Source-code
NebulaGraph Source Code Explained: fbthrift
Overview
Nebula Clients provide users with APIs in multiple programming languages to interact with NebulaGraph and repackages the data structure returned by the server for better use.
Currently, Nebula Clients support C++, Java, Python, Golang, and Rust.
Framework for service communication
Nebula Clients use fbthrift
https://github.com/facebook/fbthrift as the RPC framework for service communication between servers and clients to implement cross-language interaction.
At a high level, fbthrift is:
- A code generator: fbthrift has a code generator that generates data structures that can be serialized using Thrift in different languages.
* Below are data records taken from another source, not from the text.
First-principles data

| formula | symmetry | case | method | remark | result |
|---|---|---|---|---|---|
| Ni₃Pd₃Cd₂ | P-6m2 | superlattice period 1 + 1 | DFT-r2SCAN | - | density 10.24 g/cm³; mean distance to the nearest neighbour 2.634 Å; lattice constant a 5.551 Å; lattice constant c 4.374 Å; mean distance from Pd to its 12 nearest neighbours 2.730 Å; mean distance from Ni to its 12 nearest neighbours 2.742 Å |
| CaUSi₄ | Pmma | superlattice period 2 + 2 | PET-OMat-S (machine-learned potential) | not the ground state | energy of formation -0.30 eV/atom |
| GaTeSiAs | - | sheet, parallel-stacked bilayer, Te on top of Si | BEEF-vdW | doubtful | ionization energy 5.61 eV |
| Co₈FeAg | P2/c | superlattice period 2 + 2 | DFT-r2SCAN | - | density of states within about 0.4 eV of the Fermi level 0.731 states/eV per atom; spin polarisation near the Fermi level -63.64 %; largest spin moment on one atom 2.976 μB |
| Pb₂HfZrO₆ | Amm2 | superlattice period 1 + 1 | DFT (LDA) | doubtful: it includes the strain energy of another functional's geometry | energy of formation -2.83 eV/atom |
| Cd₃Zn₃SeSTe₄ | Pm | superlattice period 1 + 1 | PET-MAD-S 1.6 (machine-learned potential) | - | elastic Debye temperature 200.0 K |
| HgCN₂ | R-3m | - | DFT-PBEsol | - | elastic constant C11 94.25 GPa; elastic constant C12 72.15 GPa; elastic constant C13 76.51 GPa; elastic constant C33 208.6 GPa; elastic constant C44 7.58 GPa; highest zone-centre vibration of the computed cell 1940 cm⁻¹ |
| Ag₄SiGeS₂Te₄ | Cm | superlattice period 2 + 2 | DFT-HSE06 | - | energy of formation -0.20 eV/atom |
| ZrTiS2 | Pmma | 1 + 1 superlattice | DFT-PBEsol | - | volume 15.8 Å³/atom |
| ordered Pd₂Te₀.₅S₀.₅ | P-6m2 | superlattice period 1 + 1 | DFT-HSE06 | - | energy of formation -0.26 eV/atom |
| Hf₂CoPd | Amm2 | - | DFT-r2SCAN | - | energy of formation -0.48 eV/atom |
| La₂PdPtGe₄ | Amm2 | superlattice period 1 + 1 | MACE-MPA-0 (machine-learned potential) | - | energy of formation -0.90 eV/atom |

Calculated properties

1. RbY2SbS5 in P21/c: r²SCAN volume 27.0 Å³ per atom
2. CaGeSi3 in R3m: r²SCAN volume 21.6 Å³ per atom
3. Ra2NiRhO6 in Fm-3m: r2SCAN+U volume 13.5 Å³ per atom
4. ScHfTi in Pmmn: r²SCAN volume 21.3 Å³ per atom
5. U4Tc7Ge6 in Im-3m: GGA-PBE volume 17.0 Å³ per atom
6. La2Pt9B6 in R-3m: GGA-PBE volume 15.2 Å³ per atom
7. RbNbOF4 in C2: r²SCAN volume 16.3 Å³ per atom
8. Na5GdO4 in Pmmn: r²SCAN volume 16.2 Å³ per atom
9. Lu2Ti2BS3 in P-3m1: GGA-PBE volume 16.5 Å³ per atom
10. NbSn13 in Pm: r²SCAN volume 27.2 Å³ per atom
11. N4S4F4 in P-421c: r2SCAN+D4 volume 14.5 Å³ per atom
12. Zr2Pt5In4 in P3m1, no spin: r²SCAN volume 19.2 Å³ per atom
13. RbNa2AuS2 in C2/m: HSE volume 27.7 Å³ per atom
14. Ho3Al10 in Immm: GGA-PBE volume 19.5 Å³ per atom
15. ScTh2PS4 in Pbam: r²SCAN volume 22.3 Å³ per atom
16. CsPd2P2 in C2/m: r2SCAN+rVV10 volume 24.3 Å³ per atom
17. Rb4CaCl6 in R-3c: r2SCAN+rVV10 volume 31.8 Å³ per atom
18. Ca3BN3 in P4/mmm: HSE volume 14.7 Å³ per atom [observed: volume = 14.78 Å³/atom (diffraction)]
19. ClO2F in P1: r2SCAN+rVV10 volume 16.1 Å³ per atom
20. CsPb2LaF8 in P-3m1: HSE volume 19.9 Å³ per atom
21. CrBe4Al in P3m1: GGA-PBEsol volume 9.4 Å³ per atom
22. Na2RuO3 in C2/m: r2SCAN+rVV10 volume 11.0 Å³ per atom [observed: Na2RuO3 (C2/c): volume = 11.30 Å³/atom (diffraction)]
23. CsLiMnSe2 in I-4m2: r2SCAN+rVV10 volume 26.3 Å³ per atom
24. Ce4AuN4Br3 in Amm2: r²SCAN volume 20.2 Å³ per atom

Simulation summary

Mn3Fe4Co2Ni (Pmmm) by PBEsol+DMFT → largest lasting moment of a d shell in the paramagnet 1.127 μB, largest instantaneous moment of a d shell 2.350 μB, mass enhancement of the quasiparticles 2.068
Bi2Ge2O7 (C2/m) by SevenNet-l3i5 (machine-learned potential) → energy of formation -1.5 eV per atom
Cd3Sn3WO12 (R3), neutral tin vacancy, 38-atom simulation cell, with respect to the elemental phases by DFT-PBEsol → defect formation energy 10.1 eV
MgPbBr4 (P2/m), sheet, 1 layer by HSE06+D3 → mean distance to the nearest neighbour 2.755 Å, height between the outermost atoms 3.226 Å, lattice constant a 4.069 Å, lattice constant b 7.348 Å
Ag2HgI4 (I-42m), (101) surface, 17.0 Å film by DFT-PBEsol → surface energy 0.1 J/m²
AgCu (P4/mmm), (110) surface, 8.2 Å slab by DFT (r2SCAN) → work function 4.4 eV
Ti4SiCN (Cmc21) by DFT (LDA) → calculated band gap 0.0 eV
6H-BaFeO3 (P63/mmc), rhodium incorporated on the iron sublattice (site 1 of 2), 1 in every 6 substituted by DFT (r2SCAN) → density of states within about 0.4 eV of the Fermi level 0.263 states/eV per atom, spin polarisation near the Fermi level -25.68 %, net spin moment of the cell 19.02 μB, largest spin moment on one atom 3.800 μB
Zr2BTe (P63/mmc), neutral tellurium vacancy, 32-atom simulation cell, with respect to the elemental phases by r²SCAN+SOC → defect formation energy 3.4 eV
InGeO3 (P-31m), (10-10) surface, 18.5 Å film by r²SCAN-L (remark: doubtful: it includes the strain energy of another functional's geometry) → surface energy 1.1 J/m²
Ga5Al2As7 (Imm2), neutral aluminum vacancy, 28-atom simulation cell, with respect to the elemental phases by DFT (LDA) (remark: doubtful: it includes the strain energy of another functional's geometry) → defect formation energy 3.8 eV
SnNi2Se3 (P-3m1), (0001) surface, 15.2 Å slab by r²SCAN-L → density of states within about 0.2 eV of the Fermi level 0.589 states/eV per atom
First-principles data

crystal; space group; system; method; result; lab value
CaPtGe; P31m; Si substituting for Ge, 1 in 9; DFT (PBEsol); near-Fermi-level density of states (DOS, window half-width ≈ 0.4 eV) 0.444 states/eV per atom; -
ordered In0.5Ga0.5F3; P-31c; neutral hydrogen at an interstitial site (H_i), pure-element reservoirs, 48-atom supercell; DFT (r2SCAN); energy of formation 2.06 eV; -
(10-10) Ba2 Ir1 Ni1 Zn6 surface; R-3m; film thickness 7.6 Å; DFT (PBEsol); near-Fermi-level density of states (DOS, window half-width ≈ 0.2 eV) 0.466 states/eV per atom; -
SrSc2TiO6; Pmn21; Y substituting for Sr, 1 in 4; SevenNet-0+D3(BJ) (machine-learned potential); energy of substitution -1.09 eV; -
Cl2 P1 Rh1; P3m1; -; HLE17; conduction-band effective mass 0.80 mₑ; -
Hf1 In2; -; (010) slab, thickness of about 14 Å, with substitution of the outermost In by Al; SCAN+rVV10; calculated band-gap energy 0.00 eV; -
Cd1 Ga2 O4; Ama2; -; GW (G0W0 from r2SCAN); "calculated largest gap near EF 2.294 eV; calculated gap between the highest occupied and lowest unoccupied levels 2.294 eV"; Cd1 Ga2 O4 (Fd-3m): band gap 3.5 eV (powder, diffuse reflectance)
Co4 Cu1; R-3m; -; DFT (r2SCAN); "transverse sound velocity vt of the polycrystalline aggregate 3.220 km/s; Debye temperature from elastic constants 482.4 K"; -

Calculated properties

We ran r2SCAN meta-GGA on MoFe₁₄Si in Cmmm and found that its electronic DOS at the Fermi energy is 0.60 per eV per atom.

We ran r2SCAN meta-GGA on Sc₆NiRu₅ in Immm and found that its electronic DOS at the Fermi energy is 0.54 per eV per atom.

When MnRu3 in Imm2 is calculated with r2SCAN meta-GGA, the electronic DOS at the Fermi energy is 0.78 per eV per atom.

When Sc₂Sn₃ in Fdd2 is calculated with r2SCAN meta-GGA, the electronic DOS at the Fermi energy is 0.51 per eV per atom.

We ran r2SCAN meta-GGA on Y₆AgAl₂ in Immm and found that its electronic DOS at the Fermi energy is 0.60 per eV per atom.

When LaRu2Al3 in Cmcm is calculated with r2SCAN meta-GGA, the electronic DOS at the Fermi energy is 0.64 per eV per atom.

When MgZn₅Al in Pnma is calculated with r2SCAN meta-GGA, the electronic DOS at the Fermi energy is 0.26 per eV per atom.

When Mg₂Al₃B₁₀ in P6/mmm is calculated with r2SCAN meta-GGA, the electronic DOS at the Fermi energy is 0.086 per eV per atom.

When CoInSn3 in C2/m is calculated with r2SCAN meta-GGA, the electronic DOS at the Fermi energy is 0.41 per eV per atom.

When Sr₂InBi₅ in I4/mmm is calculated with r2SCAN+rVV10, the electronic DOS at the Fermi energy is 0.57 per eV per atom.

We ran r2SCAN meta-GGA on La₄AgC in C2/c and found that its electronic DOS at the Fermi energy is 0.78 per eV per atom.

We ran r2SCAN meta-GGA on Mg12RhIn3 in P4/mmm and found that its electronic DOS at the Fermi energy is 0.41 per eV per atom.

We ran r2SCAN meta-GGA on LaFeGa₆ in P4/mmm and found that its electronic DOS at the Fermi energy is 0.34 per eV per atom.

When ordered YGa₁.₅Al₀.₅ in Fmmm is calculated with r2SCAN meta-GGA, the electronic DOS at the Fermi energy is 0.39 per eV per atom.

When LaYFe₂Ge₄ in Pm is calculated with r2SCAN meta-GGA, the electronic DOS at the Fermi energy is 0.39 per eV per atom.

When SrGa₆ in P4/mmm is calculated with r2SCAN meta-GGA, the electronic DOS at the Fermi energy is 0.30 per eV per atom.

When Hf₂Ga₂Al₃ in C2/m is calculated with r2SCAN meta-GGA, the electronic DOS at the Fermi energy is 0.26 per eV per atom.

We ran r2SCAN meta-GGA on LaMgGe in P4/nmm and found that its electronic DOS at the Fermi energy is 0.30 per eV per atom.

When Pd3Bi2P in Cmcm is calculated with r2SCAN meta-GGA, the electronic DOS at the Fermi energy is 0.54 per eV per atom.

We ran r2SCAN meta-GGA on MgFeW2N4 in P21/m and found that its electronic DOS at the Fermi energy is 0.084 per eV per atom.

When SrIrGeSi₂ in I4mm is calculated with r2SCAN meta-GGA, the electronic DOS at the Fermi energy is 0.35 per eV per atom.

We ran r2SCAN+rVV10 on YSnOSe₂ in P4/nmm and found that its electronic DOS at the Fermi energy is 0.12 per eV per atom.

When SrZn₂In₅ in Immm is calculated with r2SCAN meta-GGA, the electronic DOS at the Fermi energy is 0.35 per eV per atom.

When BaPdAuBi₂ in P2₁/m is calculated with r2SCAN+rVV10, the electronic DOS at the Fermi energy is 0.39 per eV per atom.

When ZnTe₅ in Cmmm is calculated with r2SCAN+rVV10, the electronic DOS at the Fermi energy is 0.37 per eV per atom.

When ScFe4B in P6/mmm is calculated with r2SCAN meta-GGA, the electronic DOS at the Fermi energy is 0.38 per eV per atom.

When Ho2FeC4 in Ibam is calculated with r2SCAN meta-GGA, the electronic DOS at the Fermi energy is 0.030 per eV per atom.

We ran r2SCAN meta-GGA on V₁₂ZnSn₃ in Pmmm and found that its electronic DOS at the Fermi energy is 0.54 per eV per atom.

We ran r2SCAN meta-GGA on Mg₂HfRh₄Ga in P4/mmm and found that its electronic DOS at the Fermi energy is 0.21 per eV per atom.

We ran r2SCAN meta-GGA on Mg₁₅Ga in P6̄m2 and found that its electronic DOS at the Fermi energy is 0.36 per eV per atom.

When ScCuAl in P6̄2m is calculated with r2SCAN meta-GGA, the electronic DOS at the Fermi energy is 0.37 per eV per atom.

When NbZnAl in Amm2 is calculated with r2SCAN meta-GGA, the electronic DOS at the Fermi energy is 0.22 per eV per atom.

- A serialization framework: fbthrift has a set of protocols to serialize the generated structures created from the code generator.
- An RPC framework: fbthrift has a framework to send messages between clients and servers and to call application-defined functions when receiving messages in different languages.
Examples
Take the Golang client as an example to show the application of fbthrift in NebulaGraph.
- The definition of the
Vertex
structure in servers:
struct Vertex {
Value vid;
std::vector<Tag> tags;
Vertex() = default;
};
- Define some data structures in
src/interface/common.thrift
:
struct Tag {
1: binary name,
// List of <prop_name, prop_value>
2: map<binary, Value> (cpp.template = "std::unordered_map") props,
} (cpp.type = "nebula::Tag")
struct Vertex {
1: Value vid,
2: list<Tag> tags,
} (cpp.type = "nebula::Vertex")
In the above example, we define a Vertex structure. (cpp.type = "nebula::Vertex")
indicates this structure corresponds to the nebula::Vertex
of the server.
- fbthrift will automatically generate the data structure in Golang:
// Attributes:
// - Vid
// - Tags
type Vertex struct {
Vid *Value `thrift:"vid,1" db:"vid" json:"vid"`
Tags []*Tag `thrift:"tags,2" db:"tags" json:"tags"`
}
func NewVertex() *Vertex {
return &Vertex{}
}
...
func (p *Vertex) Read(iprot thrift.Protocol) error { // Deserialization
...
}
func (p *Vertex) Write(oprot thrift.Protocol) error { // Serialization
...
}
- In
MATCH (v:Person) WHERE id(v) == "ABC" RETURN v
, the client requests a vertex (nebula::Vertex
) from the server. The server will serialize it after finding it. After the server finds this vertex, it will be serialized and sent to the client through thetransport
of the RPC communication framework. When the client receives this data, it will be deserialized to generate the corresponding data structure (type Vertex struct
) defined in the client.
Clients
In this section, we will take nebula-go as an example to introduce different modules of the client and their main interfaces.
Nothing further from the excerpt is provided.